Expert: Balance required when redrawing voting districts
COLUMBUS — A top expert on the state Constitution says Ohio’s new redistricting rules, overwhelmingly approved by voters in 2015 as an anti-gerrymandering reform, clearly require state House and Senate district maps to meet political fairness criteria.
Ohio’s Republican legislative leaders, House Speaker Bob Cupp and Senate President Matt Huffman, have argued the new political standards for state legislative maps are “aspirational” — as opposed to mandatory — and can’t be legally enforced.
But Steven Steinglass, a retired Cleveland State University professor who has advised past GOP leaders on state constitutional issues and co-authored a 2004 textbook on the Ohio Constitution, said the Ohio Supreme Court clearly could enforce the political standards if it chooses to.
“I’ve looked at this issue and believe the standards of non-partisanship, proportionality and compactness are legally enforceable,” said Steinglass, who served as the senior policy advisor to the Ohio Constitutional Modernization Commission from 2013 to 2017. “The Soviet constitution was ‘aspirational,’ but these provisions of the Ohio Constitution are enforceable.”
Whether or not the political standards can be enforced is the key question facing the Ohio Supreme Court as it considers a trio of lawsuits seeking to block the new maps. The new maps, passed by Republicans on the Ohio Redistricting Commission by a 5-2 vote, likely would award Republicans 66% of Ohio’s legislative seats compared to their 54% of the state’s votes during the past decade’s worth of statewide partisan elections.
Anything above 60% control of the state legislature gives Republicans a veto-proof supermajority. The maps would go into effect for the state primary election in May.
Voter-rights groups, Democrats and generally left-leaning advocacy groups have filed three separate lawsuits challenging the maps, asking the Ohio Supreme Court to reject them.
Defending against the lawsuits, Cupp and Huffman’s arguments hinge on constitutional language that says the newly created Ohio Redistricting Commission “shall attempt” to draw maps that are politically proportionate to statewide voter preferences and which benefit neither party. Huffman has said the “attempt” language makes the political standards optional, unlike other new redistricting standards, like those limiting how counties and cities can be split.
But Steinglass said the extent to which “shall attempt” makes the new law’s meaning unclear, legal precedent directs judges to consider what voters were told when they approved the constitutional amendment.

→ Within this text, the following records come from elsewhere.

Simulation summary

| compound | symmetry | case | functional | remark | result | experimental value |
|---|---|---|---|---|---|---|
| CuAuO2 | R-3m | at 8 GPa | r2SCAN meta-GGA | - | N(E) within ~0.2 eV of E_F 0.289 states/eV per atom; Fermi velocity averaged over the Fermi surface 3.986 10⁵ m/s; DOS spin polarization near E_F -5.59 %; maximum local spin moment 0.843 Bohr magnetons | - |
| SrZrPd2P2 | R3m | - | DFT (PBEsol) | - | N(E) within ~0.2 eV of E_F 0.156 states/eV per atom | - |
| CuNiF4 | Cmmm | - | DFT (PBE) | doubtful | N(E) within ~0.2 eV of E_F 0.820 states/eV per atom; DOS spin polarization near E_F -24.76 % | - |
| Au3In | P-6m2 | - | PBEsol+SOC | - | N(E) within ~0.2 eV of E_F 0.264 states/eV per atom | - |
| Cu4PdNiSn2 | Pmm2 | -3% (001) biaxial strain | DFT-LDA | - | N(E) within ~0.2 eV of E_F 0.376 states/eV per atom | - |
| L13 Pt3Cu | - | constrained to the Pt3Pd lattice | DFT (PBEsol) | - | N(E) within ~0.2 eV of E_F 0.888 states/eV per atom | - |
| NbIr | P4/mmm | - | DFT (PBEsol) | - | N(E) within ~0.2 eV of E_F 0.826 states/eV per atom; Fermi velocity averaged over the Fermi surface 6.066 10⁵ m/s; direction-averaged ω_p 7.685 eV; ħω_p,ab 7.734 eV; ħω_p,c 7.586 eV; product of resistivity and electron mean free path, averaged over directions 5.922 10⁻¹⁶ Ω m² | - |
| LaTiO3 (lanthanum titanium trioxide) | R-3c | - | DFT-LDA | - | N(E) within ~0.2 eV of E_F 0.451 states/eV per atom | - |
| Ni5Zn2Al3 | P4/mmm | - | DFT-LDA | - | N(E) within ~0.2 eV of E_F 0.484 states/eV per atom | - |
| CoV2RuO6 | R3 | +2% biaxial strain in the (0001) plane | DFT (PBEsol) | - | N(E) within ~0.2 eV of E_F 0.525 states/eV per atom; DOS spin polarization near E_F 99.63 %; maximum local spin moment 1.024 Bohr magnetons; strain energy 4.485 meV/atom; half-trace of the in-plane stress tensor (compression negative) 3.907 GPa | - |
| ordered Hf0.4Ti0.6N | I4/mmm | - | DFT (PBEsol) | - | N(E) within ~0.2 eV of E_F 0.372 states/eV per atom | - |
| AuLi2AsTe4 | P-42m | -1.6% (110) biaxial strain | revPBE | - | N(E) within ~0.2 eV of E_F 0.374 states/eV per atom | - |
| NbSiC2 | P63mc | constrained to the TiSiC2 lattice | DFT (PBE) | - | N(E) within ~0.2 eV of E_F 0.371 states/eV per atom | - |
| PdGeO2 | R-3m | +2.4% (0001) biaxial strain, out-of-plane dimension fixed | r2SCAN meta-GGA | - | N(E) within ~0.2 eV of E_F 0.587 states/eV per atom; Fermi velocity averaged over the Fermi surface 2.658 10⁵ m/s | - |
| AuInSn2 | P-3m1 | - | WC | - | N(E) within ~0.2 eV of E_F 0.361 states/eV per atom; Fermi velocity averaged over the Fermi surface 9.355 10⁵ m/s | - |
| CoAgInSb | Pmn21 | - | DFT (PBE) | - | N(E) within ~0.2 eV of E_F 0.583 states/eV per atom; DOS spin polarization near E_F -16.57 %; maximum local spin moment 0.611 Bohr magnetons | - |
| Co2Pd2Si3Ge | Pm | - | DFT-LDA | - | N(E) within ~0.2 eV of E_F 0.378 states/eV per atom | - |
| beta′-AuZn | - | - | DFT (PBEsol) | - | N(E) within ~0.2 eV of E_F 0.231 states/eV per atom; Fermi velocity averaged over the Fermi surface 14.85 10⁵ m/s; direction-averaged ω_p 9.502 eV; product of resistivity and electron mean free path, averaged over directions 8.152 10⁻¹⁶ Ω m² | - |
| Ca2FeNbO6 | P4/mmm | - | DFT (PBEsol) | - | N(E) within ~0.2 eV of E_F 0.292 states/eV per atom; DOS spin polarization near E_F -56.10 %; maximum local spin moment 2.290 Bohr magnetons | - |
| Zr2IrRuNi2Si4 | C222 | - | DFT (PBEsol) | - | N(E) within ~0.2 eV of E_F 0.524 states/eV per atom | - |
| TaWTe4 | - | two-dimensional (2D) nanosheet, biaxial in-plane strain ε = +1% | LDA+SOC | - | N(E) within ~0.2 eV of E_F 0.639 states/eV per atom | - |
| InGaNSb | R3m | +2.4% biaxial strain in the (0001) plane, other dimensions held | DFT (PBE) | - | N(E) within ~0.2 eV of E_F 0.218 states/eV per atom | - |
| ordered PdGe0.5Si0.5 | Pmc21 | +3% (001) biaxial strain, out-of-plane dimension fixed | DFT (PBEsol) | - | N(E) within ~0.2 eV of E_F 0.281 states/eV per atom; strain energy 26.80 meV/atom; half-trace of the in-plane stress tensor (compression negative) 8.763 GPa | - |
| ordered Cu3Sn0.5Si0.5 | Pmm2 | - | DFT (PBEsol) | - | N(E) within ~0.2 eV of E_F 0.243 states/eV per atom | - |
| TaWO4 | P-6m2 | - | DFT (PBE) | - | N(E) within ~0.2 eV of E_F 0.489 states/eV per atom | - |
| PtVGeSi | Pm | - | rev-vdW-DF2 | - | N(E) within ~0.2 eV of E_F 0.634 states/eV per atom | - |
| Nb3WS4Se4 | - | sheet | DFT (PBE) | - | N(E) within ~0.2 eV of E_F 0.598 states/eV per atom | - |
| HfZrCoP | P21/m | -2.25% uniaxial strain along [100], other dimensions held | DFT (PBE) | - | N(E) within ~0.2 eV of E_F 0.822 states/eV per atom; strain energy 7.978 meV/atom; uniaxial stress (+ tensile, − compressive) -6.817 GPa | - |
| MoGeSi | I4mm | - | DFT (PBE) | - | N(E) within ~0.2 eV of E_F 0.139 states/eV per atom | - |
| HfZrNbN3 | Imm2 | - | DFT-LDA | - | N(E) within ~0.2 eV of E_F 0.331 states/eV per atom | - |
| R-phase BFO | - | -1.5% (0001) biaxial strain | SCAN | not the ground state | N(E) within ~0.2 eV of E_F 0.460 states/eV per atom; DOS spin polarization near E_F -16.07 %; maximum local spin moment 1.722 Bohr magnetons | unstrained BiFeO3 (rhombohedrally distorted perovskite, R3c): ordered moment = 4.11 μB (single crystal, for Fe) |
| Ta3Nb2Ru5 | P4/mmm | -1% biaxial strain in the (110) plane | DFT (PBEsol) | - | N(E) within ~0.2 eV of E_F 1.002 states/eV per atom; half-trace of the in-plane stress tensor (compression negative) -2.968 GPa | - |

“Constitutional language is often ambiguous, and the court in construing them looks to what voters were told as being of extreme importance. It also looks to the context, what issues, what problem was being addressed by the constitutional amendment,” Steinglass said. “In other words, it looks at the issue in a holistic way, not a narrow, word-parsing way.”
In November 2015, Ohioans approved the new redistricting rules by a nearly three-toone margin.

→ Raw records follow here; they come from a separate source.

compound & symmetry & case & method & remark & result \\
\hline
Y2Si2S7 & C2/m, monoclinic & - & SevenNet-l3i5 (machine-learned potential) & - & lowest zone-center optical phonon frequency (negative if imaginary) -129.0 1/cm \\
MnNi2Zn4 & R-3m & - & GGA-PBEsol & - & c13 39.06 GPa; c33 145.6 GPa; c44 31.13 GPa; maximum atom-resolved spin moment 3.300 μB; ν (Hill average) 0.325; polycrystalline longitudinal elastic wave velocity vl 4.447 km/s \\
Ba4Tl3InSb4 & Cm & - & r²SCAN & - & formation enthalpy -0.84 eV/atom \\
GaInKNaF6 & F-43m, cubic & +3% shear, axes [001] and [110] & rev-vdW-DF2 & - & strain energy 0.515 meV/atom; stress in shear 0.521 GPa \\
Lu2MgSiO6 & R-3, rhombohedral & - & r²SCAN & - & mean electronic dielectric constant ε∞ 3.874; isotropically averaged refractive index n(λ → ∞) 1.968; linear birefringence (e-ray index minus o-ray index) -0.035 \\
SnGeSSe & R3m, rhombohedral & - & GGA-PBEsol & doubtful: it relaxed to a cell whose proportions differ from the given one's by over 8% & c44 40.37 GPa; ν (Hill average) 0.244; polycrystalline longitudinal elastic wave velocity vl 4.043 km/s; transverse elastic wave velocity in the polycrystal 2.352 km/s; elastic-constant Debye temperature TD 274.2 K \\
Li3SeH & Pm-3m, cubic & - & PET-OMAD-S (machine-learned potential) & - & volume 11.9 Å³ per atom \\
ZnIr2V & P4/mmm, tetragonal & external pressure of 8 GPa & r2SCAN+D3(BJ) & - & calculated band gap 0.00 eV \\
ZrScN2 & R-3m, rhombohedral & - & HSE & - & lowest zone-center optical phonon frequency (negative if imaginary) 206.1 1/cm \\
BaCaS4 & P2/c & - & MACE-MPA-0 (machine-learned potential) & - & B0 38 GPa \\
Ga5In2Sb7 & I-4m2, tetragonal & - & TM & doubtful: the gap is so narrow that the bands may be crossed or inverted & calculated Eg^dir 0.067 eV \\
Tl2AsPF8 & C2, monoclinic & - & GGA-PBEsol & - & transverse elastic wave velocity in the polycrystal 0.856 km/s; elastic-constant Debye temperature TD 108.6 K \\
SnCaAg2S4 & I-42m, tetragonal & - & GGA-PBEsol & - & B0 53 GPa \\
PdPt3 & I4/mmm & on the lattice of PdCu3 & GGA-PBEsol & without LO-TO splitting & highest optical phonon frequency at Γ 325 1/cm \\
InLi2I3 & P-4m2, tetragonal & external pressure of 4 GPa & DD-RSH-CAM+SOC & - & calculated Eg^dir 3.893 eV \\
AuPdSc2 & P4/mmm, tetragonal & - & r²SCAN & - & mass density 8.761 g cm⁻³; mean nearest-neighbor separation 2.880 Å; a 3.364 Å; c-axis lattice parameter 6.588 Å; average nearest-neighbor distance at the 8-coordinate Au site 2.920 Å \\
GaIrHfMg & F-43m, cubic & - & rSCAN & - & electron effective mass 1.41 m0 \\
In3BSbPAs2 & Cm, monoclinic & - & r²SCAN & - & mass density 5.434 g cm⁻³; mean nearest-neighbor separation 2.375 Å; a 13.61 Å; lattice constant b 4.122 Å; c-axis lattice parameter 7.244 Å; lattice angle β of the conventional cell 98.41 degrees \\
YPt2Al & R-3m & - & GGA-PBEsol & - & lowest zone-center optical phonon frequency (negative if imaginary) 111.1 1/cm; e-ph resistivity at room temperature (I ∥ ab) 10.68 uOhm cm; phonon resistivity ρph parallel to c at room temperature 24.74 uOhm cm; electron-phonon interaction constant lambda 0.388; 300 K electron mean free path 8.579 nm \\
Al4In2P5Sb & P3m1, trigonal & - & PET-OMAD-S (machine-learned potential) & - & c44 28.79 GPa; ν (Hill average) 0.298; hardness (Vickers, empirical estimate) 4.923 GPa; polycrystalline longitudinal elastic wave velocity vl 5.581 km/s; transverse elastic wave velocity in the polycrystal 2.993 km/s; elastic-constant Debye temperature TD 348.1 K \\
CoPdNiCs2S4 & C2/m, monoclinic & - & PBEsol+SOC & - & magnetic moment 0.11 μB per atom \\
ZnPd2CaSr & Imm2, orthorhombic & - & PET-OMat-S (machine-learned potential) & - & formation enthalpy -0.64 eV/atom \\
Hg4ZnSSeTe3 & Cm, monoclinic & - & optPBE-vdW & - & calculated band gap 0.00 eV \\
IrW & P4/mmm, tetragonal & - & r²SCAN & - & c13 233.6 GPa; c33 628.0 GPa; c44 244.4 GPa; ν (Hill average) 0.260; polycrystalline longitudinal elastic wave velocity vl 5.526 km/s; transverse elastic wave velocity in the polycrystal 3.148 km/s \\
Ga2In2SbAs3 & P3m1, trigonal & - & r²SCAN & - & calculated band gap 0.00 eV \\
LaBa2SbO6 & C2/m, monoclinic & with the lattice vectors of Ba2LaBiO6 & r2SCAN+D3(BJ)-ATM & - & lowest zone-center optical phonon frequency (negative if imaginary) 35.68 1/cm; mean electronic dielectric constant ε∞ 4.009; isotropically averaged refractive index n(λ → ∞) 2.002 \\
VZr3C2N2 & R-3m, rhombohedral & - & PET-OMat-S (machine-learned potential) & not the ground state & B0 224 GPa \\
MnGaGe & P4/nmm & -3.6% biaxial strain in the (100) plane, other dimensions held & PET-OMat-S (machine-learned potential) & - & strain energy 34.03 meV/atom; half-trace of the in-plane stress tensor (compression negative) -10.76 GPa \\
AuNaF2 & R-3m, rhombohedral & - & r²SCAN & - & calculated band gap 1.85 eV \\
BeCN2 & I-4m2, tetragonal & external pressure of 5 GPa & G0W0+BSE & - & binding energy Eb of the lowest-energy direct exciton 1.127 eV; n at 589 nm including e–h interaction 1.905 \\
TiRhSn & P63/mmc & - & GGA-PBEsol & - & bulk resistivity × MFP, basal plane 19.24 10⁻¹⁶ Ω m²; (ρλ)_c 4.936 10⁻¹⁶ Ω m²; ν (Hill average) 0.362; polycrystalline longitudinal elastic wave velocity vl 5.108 km/s; transverse elastic wave velocity in the polycrystal 2.377 km/s; elastic-constant Debye temperature TD 313.6 K \\
thortveitite-type In2Ge2O7 & C2/m & +1.5% biaxial strain in the (001) plane & r²SCAN & without LO-TO splitting & highest optical phonon frequency at Γ 1007 1/cm \\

During the campaign leading up the election, voters heard that the new rules would make Ohio’s legislative elections more politically representative, including from then-Republican lawmakers who later became members of the redistricting commission that approved the maps.

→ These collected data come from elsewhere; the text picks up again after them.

Antisite Al on the Cu sublattice (Al_Cu) in AlCu (C2/m) (Wyckoff position 2a of Cu, monoclinic cell with β = 125°) was studied in PBEsol + defect scattering theory (remark: not checked against measurements), where its orientationally averaged specific residual resistivity (dilute limit) equals 2.91 μΩ cm per at.%.
Within r2SCAN+rVV10, Sb:Hf0.5Zr0.5O2 in the antipolar Pbca phase, 12.5 cation% Sb, with compensating V_O on 3.12% of O sites (no applied stress, one SQS realization with cell contents Hf14Zr14Sb4O62) is found to have an average AIM (Bader) charge of Sb of 2.01 e, an average AIM (Bader) charge of Hf of 2.73 e, an average AIM (Bader) charge of Zr of 2.69 e and an average AIM (Bader) charge of O of -1.35 e.
An O atom (of a hydroxyl; neighbours In at 2.11 Å (which has 5 O), In at 2.15 Å (5 O); H at 0.990 Å; 0.99 Å from the defect) at interstitial H (charge +1; as a hydroxyl; nearest metals In at 2.6 Å, In at 2.6 Å, In at 2.7 Å, In at 3.2 Å and In at 3.5 Å) in amorphous In-Ga-Zn oxide (In:Ga:Zn = 4:1:1) was studied in HSE06 on r2SCAN geometries (remark: such values missed their lab check; a learned potential made the glass; the structure isn't a minimum in HSE06), where its ¹⁷O quadrupole coupling constant (C_Q) equals -5.00 MHz and its asymmetry parameter of the nuclear quadrupole interaction equals 0.85.
Within ωB97X-D3(BJ), the gas-phase abstraction TS connecting the reactants MoCl4 + CH3 to the products MoCl3 + CH3Cl (quartet path) is found to have an imaginary-mode wavenumber (magnitude) of 523 cm⁻¹, an additional inter-reactant Mo–C bond distance of 4.55 Å, a Mayer bond order for the additional inter-reactant Mo-C bond of 0.15, an overall charge on the first reactant's atoms by Hirshfeld (stockholder) partitioning of -0.11 e and an α minus β electron population on the first reactant's atoms of 2.42.
Within RPBE//rev-vdW-DF2, adsorbed Rh(CH2CHCH2)3 on Rh(111) (remark: the same calculation in rev-vdW-DF2 missed its lab check) is found to have an E_ads (negative if bound) of 0.18 eV and a ΔEf (vs. Rh(s), CH4(g), H2(g)) of 11.68 eV.
Within r2SCAN+rVV10, a single Cu adatom on freestanding graphene with one C vacancy, lattice expanded 2% in both in-plane directions (where the adatom comes to rest) (remark: this method missed its lab check) is found to have a d⊥ from the sheet mid-plane of 1.01 Å.
Within RPBE//r2SCAN+rVV10, the etch step (*Si)3SiH + CF2(g) → (*Si)2SiH-CF2-*Si (CF2 inserting into the Si-Si back bond) on Si(111), with one H on each top Si atom (1.15 nm² cell) (remark: r2SCAN+rVV10 missed its lab check on barriers) is found to have a forward activation barrier starting from the adsorbed reactant of 0.80 eV, an energy of the transition state relative to the isolated reactants of 0.91 eV, an Ea,rev of 1.26 eV and an effective barrier, defined as the largest rise from any state to a later state of 0.91 eV.
An O atom (bonded to 3 In and 1 Zn at 2.00 to 2.36 Å) in a-In–Ga–Zn–O with cation ratio In:Ga:Zn = 2:3:1 (quenched, defect-free, sample ID 1) was studied in HSE06 on r2SCAN geometries (remark: such values missed their lab check; a learned potential made the glass), where its ¹⁷O quadrupole coupling constant (C_Q) equals -2.11 MHz.
the aqueous cleavage of the Hf-O bond of Hf(OH)3-OAl(OH)2(H2O) (a cluster model of doped or mixed HfO2) by H2O2 (keeping its O-O bond) (with 3 extra explicit water molecules and 1 M etchant, route where the new group first attaches to the metal) was studied in r2SCAN-D4/SMD//B3LYP-D4 (remark: this method missed its lab check; includes the metal's uptake of water; the metal may hold too few waters; forms with a further bridge, which can be much lower, were left out), where its complexation free energy at 25 °C (reactant complex minus separated reactants) equals -82.4 kJ mol⁻¹, its ΔG of TS1 for Hf-O bond formation at 25 °C with respect to the separate reactants equals -37.8 kJ mol⁻¹, its ΔG of the first intermediate (bond unbroken, new non-aqua ligand on the metal) vs. separated reactants at 25 °C equals -70.3 kJ mol⁻¹, its Gibbs free energy of the second transition state (H transfer) relative to the separated reactants at 25 °C equals -63.1 kJ mol⁻¹, its relative free energy of the bond-intact second intermediate bearing a new non-aqua ligand on the metal (25 °C, sum of isolated reactants set to zero) equals -97.1 kJ mol⁻¹ and its TS3 free energy relative to infinitely separated reactants (Hf–O bond-forming step with 3 H transfers, T = 25 °C) equals -79.9 kJ mol⁻¹.
Within transition-state theory on rev-vdW-DF2//r2SCAN+rVV10, the reaction MoO2Cl2 → MoO2Cl* + Cl* on bare TiC(100) (1.21 nm² cell, gas at 10 Pa) (remark: this method missed its lab check on sticking probabilities; the product can fall back, so it assumes a further step that takes 1 s; the saddle may be that of another motion) is found to have a log10(r_net / s⁻¹) per site at 150 °C, competing reactions neglected of -9.8, a log10(r_net / s⁻¹) per site at 250 °C, competing reactions neglected of -7.6, a log10(r_net / s⁻¹) per site at 350 °C, competing reactions neglected of -6.2 and a log10(r_net / s⁻¹) per site at 450 °C, competing reactions neglected of -5.1.
Within PBEsol + Boltzmann transport, B2 AgSc (Pm-3m) (remark: the same calculation in r2SCAN missed its lab check) is found to have an electron mean free path λ at 295 K, from the ρλ product and the phonon-limited resistivity of 4.77 nm and a current-weighted mean electron scattering length λ_mfp at 295 K of 4.96 nm.
Within HSE06 on r2SCAN geometries, an O atom (bonded to 3 In and 1 Zn; 3.85 Å from the defect) at interstitial H (charge +1; as a hydroxyl; nearest metals In at 2.3 Å, In at 2.5 Å, In at 2.6 Å, Ga at 2.6 Å and In at 3.2 Å) in a-In–Ga–Zn–O with cation ratio In:Ga:Zn = 5:1:3 (remark: such values missed their lab check; a learned potential made the glass; the sign means little, as η is near 1) is found to have a ¹⁷O quadrupole coupling constant (C_Q) of -1.47 MHz.
the gas-phase dissociative ionization e⁻ + SiCl4(PMe3) → SiCl3(PMe3)⁺ + Cl + 2 e⁻ was studied in B2GP-PLYP-D3(BJ)//ωB97X-D3(BJ) (remark: not checked against measurements), where its thermochemical threshold at 0 K equals 8.88 eV.
Within CCSD(T)//ωB97X-D3(BJ), the gas-phase dissociative ionization e⁻ + GaMe2Cl → GaMeCl + CH3⁺ + 2 e⁻ (remark: not checked against measurements) is found to have a thermochemical threshold at 0 K of 13.04 eV.
Co at the coincidence interface of Cu(111) with Ru(0001) (one solute atom per 0.72 nm², matched at 13:12 surface cells, rotated by 16.1°, Ru strained by -2.7% and -2.7%) was studied in DFT (PBEsol) (remark: not checked against measurements; an idealized interface, with no sites tried inside the Ru), where its segregation energy at the preferred site with respect to the substitutional position in bulk Cu (negative = exothermic) equals -0.23 eV.
An O atom (bonded to 1 In and 2 Zn at 1.95 to 2.06 Å) in a-In–Ga–Zn–O with cation ratio In:Ga:Zn = 1:3:6 (quenched, defect-free, sample ID 3) was studied in r2SCAN with semicore states (remark: such values missed their lab check; a learned potential made the glass), where its ¹⁷O quadrupole coupling constant (C_Q) equals 3.36 MHz.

For instance, Fair Districts Ohio, a political group co-founded by Huffman to convince voters to approve the 2015 reform, published a breakdown of what the reform would do. The document, entered as evidence in support of the redistricting lawsuits, promoted the reform by saying it “protects against gerrymandering by prohibiting any district from primarily favoring one political party” and “requires districts to closely follow the statewide preferences of the voters.”
Groups suing the state over the maps also have flagged the state’s official description of what the reform would do. An official ballot issue argument, prepared in part by Keith Faber, a Republican
who’s now state Auditor and serves as one of the seven redistricting commission members, says the new rules would “ensure that no district plan should be drawn to favor or disfavor a political party.”
Before voting 81-7 in December 2014 to send the new rules to voters for approval, state lawmakers also were told the new political standards were requirements. The Legislative Service Commission, the legislature’s research arm, described them as such in a written analysis of the effects of House Joint Resolution 12, the official name for the legislative act that codified the rules and sent them to voters for approval.
As recently as 2020, the Ohio Supreme Court has cited the importance of analyzing the background events that led voters to approve a state constitutional amendment. In that case, officials in Centerville asked the court to decide whether “Marsy’s Law” a voter-approved constitutional amendment which expanded crime victims’ rights to be notified of legal proceedings, also gave new legal rights to cities.